In a metric space $x\in\mathsf{int}(S)$ if and only some $r>0$ exists such that the open ball $B(x,r)$ is a subset of $S$. Based on that it can be proved that $(1)$ is valid:

From this definition it follows directly that $\mathsf{int}(S)\subseteq\cup\{U\in\tau\mid U\subseteq S\}$.

If conversely $x\in U\subseteq S$ for some open set $U$ then some $r>0$ exists such that $x\in B(x,r)\subseteq U\subseteq S$ so that $x\in\mathsf{int}(S)$.

Answer 2

Your proof attempt is not convincing to me. It can be done directly:

$x$ is an interior point of $A$ iff there is a neighbourhood $O$ of $x$ such that $O \subseteq A$. (in a metric space you can read ball $B(x,r)$ for some $r>0$ instead of "neighbourhood of $x$" if you prefer).

$x$ is a point of $\overline{A}$ iff for all neighbourhoods $O$ of $x$ (or balls around $x$ etc.) we have that $O \cap A \neq \emptyset$.

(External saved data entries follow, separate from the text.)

Task: estimate the PBEsol result for the Co₂Fe (10-10) surface (P-3m1) (10.2 Å film).
Answer: E_vac − EF 4.48 eV

Q: What does r2SCAN give for a neutral Nb vacancy in NbSi7C8 (P-4m2) (64-atom cell, from the pure elements)?
A: The E_form is 2.46 eV.

Task: estimate the PET-MAD-S 1.6 (machine-learned potential) result for a neutral In vacancy (V_In) (site 2 of 3) in In₈RhSc₂ (P4/mmm) (33-atom cell, from the pure elements).
Answer: E_form 0.85 eV

Q: What does MACE-MPA-0 (machine-learned potential) give for InIr₈ (I4/mmm)?
A: The lowest zone-center optical phonon frequency (negative if imaginary) is 93.43 cm^-1.

Q: What does rVV10 give for a sheet of PtSSe (Pm) (2 layers)?
A: The ionization energy is 5.47 eV.

Task: estimate the HSE06 result for ordered AlSb₀.₇₅P₀.₂₅ (Imma).
Answer: heat of formation -0.28 eV atom⁻¹

Task: estimate the r2SCAN+D3(BJ) result for a neutral Zr vacancy in SrZrPd2 (P4/mmm) (32-atom cell).
Answer: DOS near EF (about ±0.4 eV) 0.574 states/eV per atom

Q: What does PBEsol give for Sc₆Y₂Sb₃As₅ (Imm2)?
A: The volume is 22.7 Å³ per atom.

Task: estimate the r2SCAN result for P substituting for As in RuPdAs (F-43m) (1 in 16).
Answer: DOS near EF (about ±0.4 eV) 0.477 states/eV per atom

Q: What does r2SCAN give for the Ru₃Ca₂O₈ (110) surface (C2/m) (9.9 Å film)?
A: The surface energy per unit area is 1.11 J/m^2.

Q: What does r2SCAN give for CaMgBi (I4/mmm)?
A: The heat of formation is -0.72 eV atom⁻¹.

Q: What does HSE06 give for Cu substituting for Ag in AuAgF6 (P312) (1 in 6)?
A: The calculated largest energy gap near the Fermi level is 1.468 eV and the calculated gap between the highest occupied and lowest unoccupied levels is 1.468 eV.

Task: estimate the MS-B86bl result for the Al₂BAs₃ (010) surface (Imm2) (11.4 Å film).
Answer: ionization energy 4.63 eV

Task: estimate the PBEsol result for the Sn₂Pd₃Sc₂ (11-20) surface (R3m) (4.5 Å film).
Answer: E_vac − EF 3.90 eV

Task: estimate the PBEsol result for CoPTe (P21/c).
Answer: volume 16.6 Å³ per atom

Task: estimate the r2SCAN result for the (101) surface of WRh (P4/mmm) (11.2 Å film).
Answer: average distance from each atom to its closest neighbor 2.665 angstrom, slab thickness between the outermost nuclei 8.879 angstrom and minimum interatomic distance 2.638 angstrom

Task: estimate the HSE06 result for Pd₃Ta (P2₁/m).
Answer: DOS near EF (about ±0.4 eV) 0.326 states/eV per atom

Task: estimate the PBEsol result for the SnPb₄S₅ (100) surface (I4/m) (4.6 Å film).
Answer: conduction band minimum below the vacuum level 4.04 eV

Task: estimate the r2SCAN result for Sc4Hf5ZrCo4 (P1).
Answer: volumetric mass density 8.667 g/cm3, average distance from each atom to its closest neighbor 2.572 angstrom, unit-cell parameter a 5.764 angstrom, unit-cell edge length b 6.577 angstrom, lattice parameter c 7.857 angstrom and average distance from Zr to its 3 nearest neighbors 2.598 angstrom

Q: What does MACE-MPA-0 (machine-learned potential) give for the (100) surface of Pb2SSe (Pmn21) (8.6 Å film)?
A: The surface energy per unit area is 0.21 J/m^2.

Q: What does optPBE-vdW give for Si substituting for C (Si_C) in ZnC (P-3m1) (1 in 18) (remark: doubtful: it includes the strain energy of another functional's geometry)?
A: The substitution energy E_sub is 2.91 eV.

Q: What does r2SCAN give for LiTlSSe (I212121)?
A: The heat of formation is -0.76 eV atom⁻¹.

Q: What does MACE-MPA-0 (machine-learned potential) give for InAuPt₂La₃Mg₂ (Amm2)?
A: The volume is 24.3 Å³ per atom.

Task: estimate the r2SCAN result for Ti2Ta2CoRu3Al8 (Fmm2).
Answer: volumetric mass density 6.970 g/cm3, average distance from each atom to its closest neighbor 2.642 angstrom, unit-cell parameter a 7.998 angstrom, unit-cell edge length b 8.030 angstrom, lattice parameter c 15.37 angstrom and average distance from Co to its 12 nearest neighbors 2.668 angstrom

Q: What does GAM give for the LiKO (001) surface (Cmce) (12.8 Å film)?
A: The ionization energy is 4.16 eV.

Task: estimate the PBEsol result for the AlMoWTi (110) surface (F-43m) (6.6 Å film).
Answer: surface energy per unit area 2.41 J/m^2

Task: estimate the HISS result for a neutral Sr-on-Cu antisite defect (Sr_Cu) in CuSrGe (P4/nmm) (24-atom cell).
Answer: DOS near EF (about ±0.4 eV) 0.428 states/eV per atom

Q: What does PET-MAD-S 1.6 (machine-learned potential) give for Zn substituting for In in Pd8In2Bi (Cmmm) (1 in 6)?
A: The substitution energy E_sub is 0.61 eV.

Task: estimate the HISS+SOC result for the HfBaSe₃ (001) surface (Cmcm) (10.4 Å film).
Answer: calculated E_gap 2.23 eV

Q: What does LDA give for the chromium aluminium carbide (11-20) surface (R-3m) (5.6 Å film)?
A: The total magnetic moment per atom is 0.85 μ_B/atom.

Task: estimate the MACE-MPA-0+D3(BJ) (machine-learned potential) result for In substituting for Ca (In_Ca) in B1 burnt lime (1 in 27).
Answer: substitution energy E_sub 3.56 eV

Task: estimate the rMS-RPBEl result for the AlCoRh₂ (110) surface (Fm-3m) (4.2 Å film).
Answer: DOS near EF (about ±0.2 eV) 0.768 states/eV per atom, spin polarization near the Fermi level -49.18 % and largest local spin magnetic moment μ_spin 2.167 μB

Calculated properties

H_i defect in amorphous In-Ga-Zn oxide, cation ratio In:Ga:Zn = 3:1:2, site average by HSE06 hybrid DFT (remark: a learned potential made the glass; not checked against measurements; some of its traps are shallow in r2SCAN, and may ionise in a larger cell) => energy of a hydroxyl with two nearby trapped electrons relative to the hydride in charge state -1 -0.24 eV
(CH₃)₃CNH₂* dissociation to CH₃C(CH₂)(CH₃)NH₂* + H* at the (0001) surface of ruthenium by harmonic transition-state theory on r2SCAN+rVV10//rev-vdW-DF2 (remark: the same calculation in rev-vdW-DF2 missed its lab check on barriers) => 200 °C forward rate constant, log10(k/s⁻¹) 7.9, 300 °C forward rate constant, log10(k/s⁻¹) 8.7, 400 °C forward rate constant, log10(k/s⁻¹) 9.3, log10 of the backward rate constant in site⁻¹ s⁻¹ at 300 °C and unit coverages 4.9, log10 of the reactive sticking coefficient at 300 °C 0.0
α-quartz SiO₂, iridium interstitial, total spin moment of 1 μB in the +2 charge state and 2 μB in the +1 charge state, with a metastable structure in the +1 charge state by DD-r2SCAN (remark: a lower electronic state was found; such values missed their lab check) => structural relaxation energy of the q = +2 state from the atomic positions of the q = +1 state 1.56 eV, mean number of phonons emitted (Huang–Rhys factor) on relaxing in charge state +2 from the charge +1 geometry 51, effective vibrational energy ħΩ of the charge +2 state along the +2/+1 configuration coordinate 25 meV, structural relaxation energy of the q = +1 state from the atomic positions of the q = +2 state 2.08 eV, mean number of phonons emitted (Huang–Rhys factor) on relaxing in charge state +1 from the charge +2 geometry 98, effective vibrational energy ħΩ of the charge +1 state along the +2/+1 configuration coordinate 18 meV
O_i point defect near the interface of a-SiO₂ on a-InGaZnO₄, 2.9 Å into the amorphous InGaZnO4 from interface 2, bonded to 2 O + 1 Zn at charge +2, bonded to 1 In + 1 Si + 2 Zn at charge -2 by HISS (remark: one site in one model; its depth differs with its charge; the same calculation in HSE06 missed its lab check) => spacing of the (q/q−1) and (q+1/q) charge transition levels, U_eff = ε(q/q−1) − ε(q+1/q), at q = +1 0.49 eV, spacing of the (q/q−1) and (q+1/q) charge transition levels, U_eff = ε(q/q−1) − ε(q+1/q), at q = 0 1.29 eV
amorphous 2:1:2 indium-gallium-zinc oxide, In atom (neighbours O at 2.08, 2.09, 2.11, 2.28 and 2.34 Å; nearest metal Zn at 3.04 Å; 4.16 Å from the defect) at an O vacancy (charge +1; the missing O was bonded to 1 In and 3 Zn; nearest metals Zn at 1.5 Å, Zn at 2.1 Å, In at 2.5 Å, Zn at 3.5 Å and Ga at 3.6 Å) by LAK on r2SCAN geometries (remark: not checked against measurements; a learned potential made the glass; it may ionize in a larger cell; the isotropic part lacks core polarization; this form is never the stable one in HSE06) => ¹¹⁵In Fermi contact hyperfine coupling 70.1 MHz, ¹¹⁵In hyperfine coupling tensor principal component (smallest in magnitude) 69.0 MHz, A_mid(¹¹⁵In) (hyperfine principal value of intermediate magnitude) 69.7 MHz, principal value of A(¹¹⁵In) with the largest magnitude 71.6 MHz
gas-phase electron-impact dissociative ionization VOCl + e⁻ → Cl⁺ + VO + 2e⁻ by r2SCAN-D4//ωB97X-D3(BJ) (remark: not checked against measurements) => 0 K thermochemical threshold energy 17.30 eV
amorphous InGaZnO4 of low density (4.75 g/cm³), Ga atom (bonded to 4 O at 1.82 to 1.87 Å), defect-free, quenched sample 4 by HSE06 on r2SCAN geometries (remark: such values missed their lab check; a learned potential made the glass) => C_Q(⁷¹Ga) 10.6 MHz
an isolated pair of neutral Se and Cs atoms, lowest electronic state found, the interaction energy over the bare nuclei's repulsion by scalar-relativistic r2SCAN (remark: not checked against measurements) => screening function at an interatomic distance of 2.2 Å 2.29e-05, screening function at an interatomic distance of 2.4 Å -0.000126, screening function at an interatomic distance of 2.6 Å -0.000215
gaseous GeH3F, name: fluorogermane by ωB97M-V without VV10//ωB97X-D3(BJ) (remark: not checked against measurements) => mean static electronic polarizability ⟨α⟩ 4.76 Å3
substitutional Zn at a lattice site 0.7 Å below the stepped Mo(321) surface by rev-vdW-DF2 (remark: this method missed its lab check on pure metals) => substitution energy E_sub (Zn on the Mo site, elemental solid reference states) -0.48 eV, segregation energy E_seg with respect to the same type of site at a depth of 4.0 Å (negative if this site is favoured) -1.02 eV
H-containing amorphous SiOCN (11 at.% H, simulated as Si₄₀O₄₀N₁₈C₁₀H₁₄), reaction Si-O + HF → Si-F + H-O of one molecule with one Si-O bond, at one 1.66 Å bond picked as typical, with the attacked Si bonded to 2 O, 1 N and 1 C, and the leaving O to 2 Si at an angle of 120° to the bond, before the molecule comes by r2SCAN+rVV10 (remark: the glass is a bond-switching model) => Bader charge on the attacked Si atom 3.07 e, q_Bader(leaving O) -1.63 e
bare Cu(111), reaction CHO2* + H2 → HCOOH + H* at a full inhibitor layer of HCOOH (bound by HCOOH → CHO2* + ½ H2; 6.7 per nm²), 1.48 nm² cell by r2SCAN+rVV10 => d_TS(H–O) of the bond formed in the reaction 1.31 Å, H-H distance at the transition state, for a bond that the reaction breaks 0.96 Å, smallest of the 3 scissile oxygen–copper bond distances at the transition state 2.12 Å, longest oxygen–copper distance in the transition state among the 3 such bonds broken in the reaction 3.48 Å, minimum possible magnitude of the transition state's imaginary frequency 886 cm^-1, ΔZPE‡ relative to the separated reactants 0.06 eV
Ni_ad on free-standing ML GaS by rev-vdW-DF2 (remark: the same atoms are lower as another defect; such values missed their lab check) => (0/-) defect level above the top of the valence band 2.59 eV, (0/-) defect level below the bottom of the conduction band -0.16 eV, ε(0/-1) − E_vac -3.86 eV
H_O (one H on an O site) in amorphous In-Ga-Zn oxide with In:Ga:Zn = 4:2:3, H attached to both In (1.80 Å) and Zn (1.85 Å), 2.80 Å from the closest O, charge state q = 0 by r2SCAN meta-GGA (remark: a learned potential made the glass) => q_Bader(H) -0.41 e
CH₃CH₂C(O)CHCHCHCH* dissociation to CH₃CHC(O)CHCHCHCH* + H* at the (111) surface of iridium by harmonic transition-state theory on optB88-vdW//rev-vdW-DF2 (remark: the same calculation in rev-vdW-DF2 missed its lab check on barriers) => 200 °C forward rate constant, log10(k/s⁻¹) 7.1, 300 °C forward rate constant, log10(k/s⁻¹) 8.0, 400 °C forward rate constant, log10(k/s⁻¹) 8.6, log10 of the backward rate constant in site⁻¹ s⁻¹ at 300 °C and unit coverages 4.9
zinc blende Al0.75Sc0.25N with B on 4.17% of the cation sites, stress-free, one quasi-random Al34Sc12B2N48 cell by DFT-LDA (remark: not checked against measurements) => a 4.427 Å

DFT results

With rev-vdW-DF2, we obtain for dissociation of adsorbed Ti(CH3)Cl2 into adsorbed Ti(CH3)Cl and an adsorbed Cl atom on Al-terminated γ-TiAl(110) (remark: this method puts whole depositions too far uphill) a reaction energy (each species adsorbed separately) of 0.36 eV.

Calculations on BHCl(ads) → BH(ads) + Cl(ads) on the Cu(111) surface with rev-vdW-DF2 (remark: not checked against measurements) yield a reaction energy (each species adsorbed separately) of 0.04 eV.

With rev-vdW-DF2, we obtain for the reaction MoO2Br2* + Si* → MoO2Br* + SiBr* on Si-terminated hexagonal MoSi2(10-11) (remark: this method puts whole depositions too far uphill) a reaction energy (each species adsorbed separately) of -0.26 eV.

With HSE06-D3(BJ)//r2SCAN+rVV10, we obtain for the reaction N-H* + Si2Cl6 → N-Si(SiCl3)Cl2* + HCl (first ligand exchange; SiCl3 = trichlorosilyl) on β-Si3N4(0001) substrate with reactive-site densities of 6.0 NH2/nm² and 6.0 NH/nm² (1.50 nm² supercell) (remark: not checked against measurements; other bonds change too) a reaction energy (from the separated reactants to the separated products) of -0.55 eV, a reaction energy (from the separated reactants to the adsorbed products, before desorption) of -1.52 eV and a desorption energy of the gaseous product of 0.96 eV.

Calculations on the reaction CH3C(O)2CC(CH2)O* → CH3C(O)O* + CH2C(C)O* on Mo(111) with optB88-vdW//rev-vdW-DF2 (remark: not checked against measurements) yield a reaction energy (each species adsorbed separately) of -0.65 eV.

Calculations on the reaction O-H* + AlCl3 → O-AlCl2* + HCl (first ligand exchange) on hydroxylated wz-ZnO(0001) with 5.6 bridging OH per nm² (1.08 nm² supercell) with HSE06-D3(BJ)//r2SCAN+rVV10 (remark: not checked against measurements; the polar slab has an unscreened field) yield a reaction energy (from the separated reactants to the separated products) of -2.40 eV, a reaction energy (from the separated reactants to the separated products, at the best site found) of -2.44 eV, a reaction energy (from the separated reactants to the adsorbed products, before desorption) of -2.90 eV and a desorption energy of the gaseous product of 0.50 eV.

With rev-vdW-DF2 on r2SCAN+rVV10 geometries, we obtain for the reaction Si-H + HBr → Si-Br + H2 of one molecule with one Si-H bond in hydrogenated amorphous silicon carbonitride (SiCN:H) with 39% H (modelled as Si36N22C28H54) (at one 1.47 Å bond picked as typical, with the attacked Si bonded to 1 H and 3 N, and the leaving H to 1 Si) (remark: the same calculation in r2SCAN+rVV10 missed its lab check on reaction energies; the glass is a bond-switching model) a reaction energy (from the free gas and the empty glass, with the by-product removed to the gas, negative if favourable) of -0.50 eV.

Calculations on SiHCH2CHCH2(ads) → SiCH2CHCH2(ads) + H(ads) on Si-terminated RhSi(011) (MnP type, axes b < a < c) with optB88-vdW//rev-vdW-DF2 (remark: not checked against measurements) yield a reaction energy (each species adsorbed separately) of 0.08 eV.

Calculations on the reaction [C2H5O]* + HfCp2Me2 → Me* + [C2H5O]Hf(C5H5)2Me (HfCp2Me2 = bis(cyclopentadienyl)dimethylhafnium) at a full inhibitor layer of ethanol (bound by EtOH → C2H5O* + ½ H2; 6.7 per nm²), less one molecule per cell, on bare tungsten(110) (surface cell area 1.48 nm²) with r2SCAN+rVV10 (remark: not checked against measurements; the reference layer relaxed to a lower form) yield a reaction energy (from the separated reactants to the adsorbed products) of -0.88 eV.

With PBE0-D3(BJ) on r2SCAN+rVV10 geometries, we obtain for the reaction Si-Si + HF → Si-F + H-Si of one molecule with one Si-Si bond in silicon-rich amorphous SiN:H network in which H makes up 13% of the atoms (Si52N56H16 cell) (single reaction site chosen for low ETS, 2.6 Å bond, first shell of attacked Si: 2 N and 2 Si, of leaving Si: 1 N and 3 Si, θ at the leaving atom = 109°, 112° and 126° relative to the bond) (remark: the same calculation in r2SCAN+rVV10 missed its lab check on reaction energies; the glass is a bond-switching model) a reaction energy (from the free gas and the empty glass, negative if favourable) of -1.59 eV.

With optB88-vdW//rev-vdW-DF2, we obtain for the reaction Co(Cp)* → Co(cyclo[CCHCHCHCH])* + H* on Co/Si-terminated CoSi(100) precovered with 13.7 Si per nm² (supercell area of 1.17 nm²) (remark: this method puts whole depositions too far uphill; the surface itself rearranges; the layer rearranges into a higher form than its reference, and a lower one may exist) a reaction energy (each species adsorbed separately) of -0.34 eV.

With r2SCAN+rVV10, we obtain for the reaction O-H* + WF6 → O-WF5* + HF (first ligand exchange) on amorphous InGaZnO4 with 6.9×10¹⁴ OH/cm² (1.16 nm² supercell) (remark: not checked against measurements; one patch of a glass that a learned potential made) a reaction energy (from the separated reactants to the separated products, at the best site found) of -1.19 eV.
Task: estimate the r2SCAN+D3(BJ) result for Au8Cu (space group I4/mmm).
Answer: computed energy gap 0.00 eV

Task: estimate the optB88-vdW result for TiCuAl (space group I4mm).
Answer: N(E) within ~0.4 eV of E_F 0.701 states/eV per atom

Q: What does DFT-LDA give for a two-dimensional (2D) nanosheet of ordered GaSe0.75S0.25 (space group C2/m) (1L nanosheet)?
A: The effective mass of electrons is 0.18 m_e.

Task: estimate the DFT (PBEsol) result for the (100) surface plane of LaIrRhSb2 (space group P4/nmm) (film thickness 9.1 Å).
Answer: work function Φ 4.12 eV

Q: What does r2SCAN meta-GGA give for the (100) surface plane of V7Pt (space group I4/mmm) (film thickness 10.5 Å)?
A: The mean NN distance is 2.510 Å, the geometric slab thickness excluding atomic radii is 8.461 Å and the minimum atomic pair distance r_min is 2.436 Å.

Task: estimate the r2SCAN meta-GGA result for Na3YCl6 (space group R-3) (remark: doubtful).
Answer: hole eff. mass (directional harmonic avg.) 3.172 m_e

Task: estimate the PET-OMAD-S (machine-learned potential) result for the point defect V_Si^0 (next to 1 Ge and 3 Sn) in Sn3Ge4Si5 (space group Cm) (relative to the pure elements, supercell of 24 atoms).
Answer: formation energy E_f 1.12 eV

Q: What does HSE06 hybrid DFT give for the point defect Ba_La (next to 10 Ge and 2 Pt) in La2PtGe3 (space group Pmm2) (1/8 substitution)?
A: The ΔE_sub is 1.21 eV.

Q: What does PET-OMat-S (machine-learned potential) give for the point defect Cu_Fe in D019 Fe3Ga (space group P63/mmc) (1/18 substitution)?
A: The ΔE_sub is 0.38 eV.

Q: What does MACE-MPA-0 (machine-learned potential) give for Sr2CoPtO6 (space group I4/m) (remark: doubtful: it relaxed to a cell whose proportions differ from the given one's by over 8%; without LO-TO splitting)?
A: The ω_max(Γ) is 474 1/cm.

Q: What does r2SCAN meta-GGA give for the (10-10) surface plane of URuGa (space group P-62m) (film thickness 5.8 Å)?
A: The work function Φ is 3.10 eV.

Q: What does r2SCAN+rVV10 give for the (10-10) surface of NaGeP (space group P63mc) (12.5 Å film)?
A: The computed E_g (direct) is 0.957 eV.

Task: estimate the r2SCAN meta-GGA result for Pb2CdSe2Te (space group Immm).
Answer: lattice parameter a 4.340 Å, b lattice parameter 6.145 Å and c-axis lattice parameter 13.00 Å

Q: What does DFT-LDA give for LaIrPd (space group Imma)?
A: The N(E) within ~0.4 eV of E_F is 0.687 states/eV per atom.

Task: estimate the vdW-DF-C09 result for the (001) surface plane of BaAgInP2 (space group C2/m) (film thickness 9.1 Å).
Answer: computed E_g (direct) 0.518 eV

Task: estimate the r2SCAN+rVV10 result for the (101) surface plane of TiNiSi2 (space group P4/nmm) (film thickness 9.8 Å).
Answer: work function Φ 4.95 eV

Q: What does vdW-DF-cx give for a (111)-cut slab of Pd6Zn2B (film thickness ~9 Å, plane indexed on the ordered lattice, Ni replacing the outermost Pd atoms) (remark: doubtful)?
A: The N(E) within ~0.2 eV of E_F is 0.763 states/eV per atom.

Q: What does DFT (PBEsol) give for BaCu2Al3 (space group P6/mmm)?
A: The N(E) within ~0.4 eV of E_F is 0.384 states/eV per atom.

Experimentally, bulk InP (zincblende, F-43m) has a band gap of 1.34 eV (300 K, direct).
Q: What does HSE12s give for the (110) surface plane of InP (indium monophosphide) (film thickness 6.2 Å)?
A: The computed E_g (direct) is 1.662 eV.

Q: What does AM05 give for the point defect V_Ag^0 in Sc4AuAg2In (space group R-3m) (32-atom simulation cell)?
A: The N(E) within ~0.4 eV of E_F is 0.957 states/eV per atom.

Q: What does PBEsol+DMFT give for Ti5C3Si2 (space group C2/m)?
A: The largest long-lived d-shell local moment in the paramagnetic state is 0.077 μ_B, the max. instantaneous d moment is 1.560 μ_B and the QP mass enhancement is 1.093.

Task: estimate the r2SCAN meta-GGA result for UPt (space group R-3m).
Answer: N(E) within ~0.2 eV of E_F 1.387 states/eV per atom, Fermi-surface average of v_F 3.376 10⁵ m/s, spin polarisation of the electronic states near the Fermi level 16.97 % and max. atomic spin moment m_s 1.618 μ_B

Task: estimate the mBEEF result for Pb substituting for In (site 1 of 5) in In5Ga2P2As5 (space group Cm) (1 in 20) (remark: doubtful).
Answer: total spin magnetic moment of the cell 0.333 μ_B and max. atomic spin moment m_s 0.040 μ_B

Q: What does HSE06 hybrid DFT give for the (010) surface plane of In3Se2S2 (space group C2/m) (film thickness 9.6 Å)?
A: The computed energy gap is 0.00 eV.

Task: estimate the r2SCAN+SOC result for the (11-20) surface plane of La2YSc (space group R3m) (film thickness 3.5 Å) (remark: doubtful: it includes the strain energy of another functional's geometry).
Answer: γ_surf 1.01 J m-2

Task: estimate the DFT (PBEsol) result for the point defect Pb_Ag in Cs2AgNbS4 (space group P-1) (1/4 substitution).
Answer: total spin magnetic moment of the cell 1 μ_B and max. atomic spin moment m_s 0.192 μ_B

Task: estimate the MGGAC result for the (010) surface of Ga2AlAsSe3 (space group Cm) (9.7 Å film) (remark: doubtful: the cell's symmetry or starting geometry may have kept it from a lower structure).
Answer: E_vac − E_VBM 5.83 eV

Q: What does DFT (PBEsol) give for the (11-20) surface plane of CaHfO3 (calcium hafnium oxide) (space group R-3) (film thickness 5.5 Å)?
A: The γ_surf is 1.23 J m-2.

Task: estimate the HSE06 hybrid DFT result for the (010) surface plane of TlCNS (space group Pbcm) (film thickness 16.7 Å).
Answer: E_vac − E_VBM 6.13 eV

Q: What does r2SCAN meta-GGA give for a (10-11)-cut slab of Mn3Sn2 (~9 Å thick, outermost Sn replaced by Si) (remark: doubtful: the result may owe much to the strain of another method's geometry)?
A: The work function Φ is 4.42 eV.

Q: What does MACE-MPA-0 (machine-learned potential) give for CaScMg4Cu4 (space group P-1)?
A: The formation energy per atom is -0.07 eV atom⁻¹.

Task: estimate the HSE06 hybrid DFT result for Au8Ag3Ga2 (space group Cmmm).
Answer: N(E) within ~0.4 eV of E_F 0.260 states/eV per atom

So $x \in \operatorname{int}(S)$ means that we have at least one neighbourhood $O$ of $x$ inside of $S$. This means that $O$ does not intersect $X-S$, and this witnesses that by definition $x \notin \overline{X-S}$ (because to be in that set every neighbourhood of $x$ would have to intersect $X-S$ and we have one that does not). So $x \in X-\overline{X-S}$.

Note that the reverse inlcusion is proved exactly the same way using again that $x \notin \overline{X-S}$ or $x \in X - \overline{X-S}$ means that (where $\mathcal{N}_x$ is the set of neighbourhoods of $x$)

$$\lnot(\forall O \in \mathcal{N}_x: O \cap (X-S) \neq \emptyset)$$

which logically is equivalent to

$$\exists O \in \mathcal{N}_x: O \cap (X-S) = \emptyset$$

which means

$$\exists O \in \mathcal{N}_x: O \subseteq S$$

which means $x \in \operatorname{int}(S)$. Hence $\operatorname{int}(S) = X-\overline{X-S}$ as required.